These changes include buying new weapons to intercept naval arms smuggling efforts by terrorists.

The navy is also preparing to take on the mammoth challenge of protecting Israel’s Exclusive Economic Zone, where offshore gas drilling rigs are operating, the senior source said.

Also on Tuesday, V.-Adm. Eli Sharvit, commander of the Haifa Naval Base, told reporters, “We are examining our challenges and the central players, Syria and Hezbollah, which are active and relevant. Hezbollah is a highly functional organization, active in its sector.
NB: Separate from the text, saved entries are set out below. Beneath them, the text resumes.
Estimates for ideal, clean interfaces

CsHgF<sub>3</sub>(100)/SrY<sub>2</sub>O<sub>4</sub>(001) junction; ML-r²SCAN+rVV10; work per unit area to separate the interface into two free surfaces 1.76 J m-2
YSi(010)/TiSi<sub>2</sub>(111) (Fddd) junction; ML-r²SCAN+rVV10; work per unit area to separate the interface into two free surfaces 2.09 J m-2
Y<sub>2</sub>BiO<sub>2</sub>(103)/AuSn(0001) junction; ML-r²SCAN+rVV10; work per unit area to separate the interface into two free surfaces 1.27 J m-2
Cu<sub>2</sub>GeSe<sub>3</sub>(010)/YPtSb(110) junction; ML-r²SCAN+rVV10; work per unit area to separate the interface into two free surfaces 1.49 J m-2
AuZn(100)/Bi(0001) junction; ML-r²SCAN+rVV10; work per unit area to separate the interface into two free surfaces 0.97 J m-2
HfW<sub>2</sub>(100)/Rb<sub>2</sub>O(100) junction; ML-r²SCAN+rVV10 (remark: this method failed a lab check: work of separation); work per unit area to separate the interface into two free surfaces 0.57 J m-2
F-43m BN(110) on Fm-3m CsF(100); ML-r²SCAN+rVV10; work per unit area to separate the interface into two free surfaces 0.36 J m-2
Ag<sub>2</sub>SO<sub>4</sub>(001)/SrGeTeO<sub>6</sub>(0001) junction; ML-r²SCAN+rVV10; work per unit area to separate the interface into two free surfaces 0.61 J m-2
CdSiAs<sub>2</sub>(110)/MgMoO<sub>4</sub>(110) junction; ML-r²SCAN+rVV10; work per unit area to separate the interface into two free surfaces 0.38 J m-2
LaMg(110)/Sr<sub>2</sub>NI(0001) junction; ML-r²SCAN+rVV10 (remark: this method failed a lab check: work of separation); work per unit area to separate the interface into two free surfaces 0.42 J m-2
Sn(110)/Xe(100) junction; ML-r²SCAN+rVV10 (remark: this method failed a lab check: work of separation); work per unit area to separate the interface into two free surfaces 0.18 J m-2
P42/mnm MgTa2O6(100) on Pa-3 RuTe2(100); ML-r²SCAN+rVV10; work per unit area to separate the interface into two free surfaces 0.58 J m-2
ScRh<sub>3</sub>(100)/Ta<sub>2</sub>O<sub>5</sub>(110) junction; ML-r²SCAN+rVV10 (remark: this method failed a lab check: work of separation); work per unit area to separate the interface into two free surfaces 1.94 J m-2
spinel-type MgAl<sub>2</sub>O<sub>4</sub>(001)/Ir(111) interface; ML-r²SCAN+rVV10 (remark: this method failed a lab check: a work of adhesion's change between two substrates); reversible work per unit area to separate the interface into two free surfaces 0.9 J m-2
P42/mnm CrO2(100) on Fm-3m Cs2TeCl6(110); ML-r²SCAN+rVV10 (remark: this method failed a lab check: work of separation); work per unit area to separate the interface into two free surfaces 0.52 J m-2
PtSi(100)/TiGe<sub>2</sub>(111) junction; ML-r²SCAN+rVV10; work per unit area to separate the interface into two free surfaces 2.15 J m-2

It continues to arm itself with strategic weapons, and has not ceased from trying to get its hands on weapons that will influence [future battles].”
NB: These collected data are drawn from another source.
Machine-learning estimates, not calculations

{"compound": "Pm-3n Nb3Sn(100) on Cmcm HfSi2(010)", "method": "ML-r²SCAN+rVV10", "separation work [J/m^2]": 4.2}
{"compound": "film of orthorhombic ZrPtGe (100) on orthorhombic PtGe (001)", "method": "ML-r²SCAN+rVV10", "separation work [J/m^2]": 3.3}
{"compound": "film of rhombohedral RbYS2 (0001) on tetragonal PrOI (001)", "method": "ML-r²SCAN+rVV10", "separation work [J/m^2]": 0.2}
{"compound": "interface between Sc (0001) and CaTiO3 (001)", "method": "ML-r²SCAN+rVV10", "remark": "this method failed a lab check: a work of adhesion's change between two substrates", "ideal work of separation (W_sep) [J/m^2]": 2.6}
{"compound": "Im-3m Ta(110) on I4/mmm In(101)", "method": "ML-r²SCAN+rVV10", "separation work [J/m^2]": 2.8}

Meanwhile, a second military source said the navy is constructing a specialized dock at the Haifa base ahead of taking charge of three new German- made Dolphin-class submarines, due to enter service soon.



In 2014, the INS Tanin will enter the navy’s service. Six months later, the INS Rahav will join the fleet. The third new-generation submarine is being manufactured at a German shipyard. Once they join, the navy will have a total of six submarines.

Navy sources said the new dock allows for the advanced submarines to be kept separately, secretly and in a convenient manner. It will allow for flexibility, and enable the subs to be on call 24 hours a day.

“The [Haifa] base is realizing the principle of strategic planning, in the full sense of the word,” the source continued.

“This year, there were thousands of operational hours spent on the sea, and many unique challenges,” he continued. Submarine crews were cited by the navy chief for one particular, classified mission, he added.

The new submarines will bring with them many unique capabilities, such as lengthy intelligence gathering, the source said.

“We are operating in various sectors, including the northern sector,” he said.